Terry Jones dies at 77

Tributes pour in for Monty Python star

by Jennie Kermode

Terry Jones with Graham Chapman in Life Of Brian
Terry Jones with Graham Chapman in Life Of Brian

Irrepressible writer, director and Monty Python star Terry Jones has died at the age of 77, it was announced today. The much loved comedian, who had been suffering from dementia for several years, has received hundreds of tributes from fellow professionals and fans of his work.

Summing up many of their feelings, Edgar Wright wrote that Jones was "not only 1/6 of the Pythons, Mr Creosote, Arthur Two Sheds Jackson, Dino Vercotti, Mandy Cohen, Prince Herbert, Cardinal Biggles and the Nude Organist, but also esteemed director of all time comedy classic, Life Of Brian."

Jones also starred in Life Of Brian as its hero's mother, one of the roles for which he is most fondly remembered. His work as a director included Monty Python And The Holy Grail and Erik The Viking, and he wrote the cult hit Labyrinth.

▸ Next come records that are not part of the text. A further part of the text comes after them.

Computed values

compound; space group; method; volume [Å³/atom]; experiment
zinc-blende GaP; #216; PBE0; 20.4; volume = 20.24 Å³/atom (diffraction)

GGA-PBE run on TiTaSi4 (F222, no. 22), (110) surface plane, d_slab = 6.3 Å finished: surface energy γ = 2.41 J/m2
GGA-PBE run on IrO2 (P42/mnm), (100) surface, 9.0 Å film finished: surface energy γ = 2.05 J/m2
GGA-PBE run on CaZrNP (R3m, no. 160), (11-20) surface plane, d_slab = 3.5 Å finished: surface energy γ = 0.71 J/m2
r²SCAN run on AuGa (Pnma), (100) surface, 15.5 Å film (remark: doubtful: it includes the strain energy of another functional's geometry) finished: surface energy γ = 0.96 J/m2
PBEsol+D3 run on BaS2 (Cmmm, no. 65), (100) surface plane, d_slab = 10.8 Å (remark: doubtful: it includes the strain energy of another functional's geometry) finished: surface energy γ = 1.00 J/m2
r2SCAN+D3(BJ)-ATM run on 2H-GaCuO2, (10-10) surface plane, d_slab = 7.9 Å finished: surface energy γ = 1.05 J/m2
r²SCAN run on HfW (Pm-3m, no. 221), (110) surface plane, d_slab = 7.0 Å (remark: doubtful: it includes the strain energy of another functional's geometry) finished: surface energy γ = 2.32 J/m2
PW91 run on B2 ScRu (Pm-3m, no. 221), (110) surface plane, d_slab = 4.5 Å (remark: doubtful: it includes the strain energy of another functional's geometry) finished: surface energy γ = 1.82 J/m2
PBE+D3(BJ) run on wurtzite InAs (P6_3mc, no. 186), (10-10) surface plane, d_slab = 7.4 Å (remark: doubtful: it includes the strain energy of another functional's geometry) finished: surface energy γ = 0.57 J/m2; vs experiment: InAs (F-43m): surface energy = 0.43 J/m² (single crystal, (110) face, indentation)
PET-MAD-S 1.6 (machine-learned potential) run on Hg2MgS2Se (I-4m2), (100) surface, 8.4 Å film finished: surface energy γ = 0.34 J/m2
r²SCAN run on MoSi2-type Hf2Cu (I4/mmm), (001) surface, 5.6 Å film (remark: doubtful: it includes the strain energy of another functional's geometry) finished: surface energy γ = 2.69 J/m2
GGA-PBE run on Pt2GeSi (P4mm, no. 99), (110) surface plane, d_slab = 4.9 Å (remark: doubtful: it includes the strain energy of another functional's geometry) finished: surface energy γ = 0.50 J/m2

Computed values

Compound  Space group  Case  Method  Remark  Result  experiment
Sn2InLu  P4/nmm  +3% shear strain between [110] and [001]  hybrid DFT (HSE06)  -  average DOS within approximately ±0.2 eV of the Fermi level 0.383 states/eV per atom; strain energy per atom 1.861 meV atom⁻¹; shear stress 0.823 GPa  -
pyrite-type plumbic oxide  -  +1% uniaxial strain along [111]  GAM  -  atomic volume 14 Å³/atom  unstrained PbO2 (P42/mnm): volume = 13.88 Å³/atom (diffraction)
Pd5Eu  F-43m  -  PET-OMat-S (machine-learned potential)  without LO-TO splitting  ω_max(Γ) 269 cm⁻¹  -
AlMo3C2  P63/mmc  -  PET-OMat-S (machine-learned potential)  -  K_0 210 GPa  -
HfTiRuNi  P4mm  -  PET-OMat-S (machine-learned potential)  -  E_f -0.5 eV per atom  -
CoCdMgAs2O8  P1  -  PBEsol+DMFT  -  largest screened d-shell local moment in the paramagnetic phase 2.887 μ_B; largest instantaneous d-electron local moment 2.910 μ_B  -
Zn2SiO4-V  Imma  +1.5% biaxial strain in the (001) plane  DFT-PBEsol  -  atomic volume 10 Å³/atom  unstrained Zn2SiO4 (Imma): volume = 9.90 Å³/atom (diffraction)
Au2CoMgB  P4/mmm  on the lattice of MgCoCu2B  BEEF-vdW  -  average DOS within approximately ±0.2 eV of the Fermi level 0.523 states/eV per atom; DOS spin polarization near E_F -38.97 %; largest atomic spin magnetic moment 0.737 μ_B  -
ordered Ta0.5Nb0.5N  P-3m1  -  revTPSS  -  E_f -1.0 eV per atom  -
Cd2Hg3ZnS6  Cm  -  rVV10  doubtful: the gap is so narrow that the bands may be crossed or inverted  computed smallest valence-to-conduction band gap at the same k-point 0.105 eV  -
Ga2Sc6N  Fm-3m  -  MACE-MPA-0 (machine-learned potential)  -  atomic volume 19 Å³/atom  -
Co6MoTi  Fm-3m  -  PET-OMat-S (machine-learned potential)  -  E_f -0.2 eV per atom  -
sodium iron trifluoride  Cmcm  -  WC  -  average DOS within approximately ±0.2 eV of the Fermi level 0.625 states/eV per atom; DOS spin polarization near E_F -100 %; largest atomic spin magnetic moment 3.392 μ_B  NaFeF3 (Pnma): ordered moment = 4.242 μB (for Fe, powder neutron diffraction)
half-Heusler TiCoSb  F-43m  -  DFT-PBEsol  -  lowest zone-center optical phonon frequency (negative if imaginary) 238.3 cm⁻¹; ⟨ε_∞⟩ 19.84; polarization-averaged long-wavelength refractive index 4.454; double refraction (n_e − n_o) 0.000  -
MnY2S4  Fd-3m  +3% uniaxial strain along [001]  mBEEF  -  magnetization M 0.7 μB per atom  -
CrAsS4  -  atomically thin sheet  hybrid DFT (HSE06)  -  largest atomic spin magnetic moment 2.819 μ_B  -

Computed values

[GGA-PBEsol] TiVMoN3 (P3m1), at 6 GPa: DOS within ~0.2 eV of E_F = 0.509 states/eV per atom
[MS2] Hf3V2N5 (Immm): DOS within ~0.2 eV of E_F = 0.302 states/eV per atom, spin polarization P close to the Fermi level = 32.27 %, maximum site-projected spin moment = 1.909 Bohr magnetons
[DFT-LDA] Lu3NiGa5 (P-62m), [0001] axis strained uniaxially by +1%: DOS within ~0.2 eV of E_F = 0.275 states/eV per atom
[GGA-PBEsol] Pt3Au (Pm-3m): DOS within ~0.2 eV of E_F = 1.044 states/eV per atom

compound & space group & system & measured & functional & remark & V/N [Å³/atom] \\
\hline
Mg4Hg2Se2TeS3 & C2 & - & - & SevenNet-0 (machine-learned potential) & - & 27.3 \\
ZrAgGa$_2$ & No. 123 & pressurized to 6 GPa & - & HSE06 & - & 16.8 \\
Ru$_5$Ge & No. 10 & - & - & PBEsol & doubtful: it relaxed to a cell whose proportions differ from the given one's by over 8% & 13.6 \\
CSbO$_3$ & No. 166 & - & - & MACE-MPA-0+D3(BJ) (machine-learned potential) & - & 13.9 \\
InAl3Ga2N6 & Cm & +1.5% biaxial strain in the (001) plane & - & PET-OMAD-S+D3(BJ) (machine-learned potential) & - & 11.5 \\
SrAgPd$_2$Ga & No. 119 & - & - & vdW-DF3-opt2 & - & 20.8 \\
AuPt & Pmmn & - & - & PBEsol & - & 16.0 \\
CdPbBr6 & R-3 & - & - & SevenNet-l3i5 (machine-learned potential) & - & 32.2 \\
DyTi2Co2 & I4/mmm & - & - & SevenNet-0 (machine-learned potential) & doubtful: it relaxed to a cell whose proportions differ from the given one's by over 8% & 16.8 \\
Pt3Au2Cu & P-3m1 & - & - & r²SCAN+rVV10 & - & 15.2 \\
Sn3TeSe5 & R3 & - & - & LDA & - & 25.7 \\
AlBNP & No. 156 & - & - & r2SCAN & - & 11.4 \\
Cu$_3$AsS$_4$ & No. 215 & pressurized to 0.5 GPa & Cu3AsS4 (Pmn21) at ambient pressure: volume 18.37 Å³/atom (diffraction) & SevenNet-0 (machine-learned potential) & - & 18.4 \\
SrAg2O2 & P-3m1 & - & - & SevenNet-0 (machine-learned potential) & - & 17.0 \\
monoclinic silicon monoarsenide & - & pressurized to 1.5 GPa & - & SCAN+rVV10 & - & 21.6 \\
Rh$_2$FeAl & No. 123 & - & - & PBEsol & - & 13.1 \\
RbPtO6I & P312 & +0.8% biaxial strain in the (11-20) plane & - & PBEsol & - & 16.7 \\
PdPtF$_6$ & No. 148 & +0.5% uniaxial deformation along [0001] & unstrained PdPtF6 (R-3): volume 13.11 Å³/atom (diffraction) & MACE-MPA-0 (machine-learned potential) & - & 14.6 \\
InGa$_5$As$_6$ & No. 157 & +1.5% uniaxial deformation along [11-20] & - & HSE06 & - & 24.0 \\
Ca3Cd6BiSb2 & C2/m & - & - & PBEsol & - & 24.5 \\
LuIr & No. 194 & +1.2% uniaxial deformation along [0001] & unstrained LuIr (Pm-3m): volume 18.46 Å³/atom (diffraction) & N12 & - & 21.3 \\
Zr$_2$Pd & No. 69 & - & Zr2Pd (I4/mmm): volume 19.87 Å³/atom (diffraction) & optB88-vdW & - & 20.1 \\
iron disilicide & No. 69 & - & FeSi2 (P4/mmm): volume 12.47 Å³/atom (diffraction) & SevenNet-l3i5 (machine-learned potential) & - & 11.9 \\
AgC$_2$Se$_2$O$_6$F$_6$ & No. 2 & - & - & r²SCAN+D3(BJ) & - & 14.9 \\
K$_3$O$_4$F & No. 139 & - & - & r2SCAN & - & 17.2 \\
RhPt$_2$Sn$_2$ & No. 164 & - & - & HSE06 & - & 19.0 \\
NbNiGa & No. 216 & - & - & SevenNet-l3i5 (machine-learned potential) & - & 15.8 \\
magnesium molybdate & No. 88 & - & MgMoO4 (C2/m): volume 13.23 Å³/atom (293 K, diffraction) & PBEsol & - & 10.8 \\
InSbO3 & R3m & at 1.5 GPa & - & r2SCAN & - & 15.5 \\
Pt$_5$Ga & No. 189 & - & - & optB86b-vdW & - & 15.3 \\
NaAgO$_2$ & No. 15 & - & - & r²SCAN+D4 & - & 14.5 \\
HfNb$_5$Pd$_2$ & No. 71 & (100) biaxial strain, ε = -1% & - & r2SCAN & - & 17.5 \\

"He was far more than one of the funniest writer-performers of his generation, he was the complete Renaissance comedian – writer, director, presenter, historian, brilliant children’s author, and the warmest, most wonderful company you could wish to have," said fellow Python Michael Palin.

Despite his illness, which rendered him unable to speak in later years, Jones still attended public events as late as 2017 and worked to raise money for the Alzheimer's Society. He loved spending time with his fans and was known for taking the time to reply to letters individually. He also had a reputation for lighthearted mischief, getting a young Neil Gaiman drunk during what was supposed to be an interview.

"We have all lost a kind, funny, warm, creative and truly loving man" said his family in a statement, reflecting on his "uncompromising individuality, relentless intellect and extraordinary humour." They were at his bedside when he died in his London home. "His work with Monty Python, his books, films, television programmes, poems and other work will live on forever, a fitting legacy to a true polymath," they said.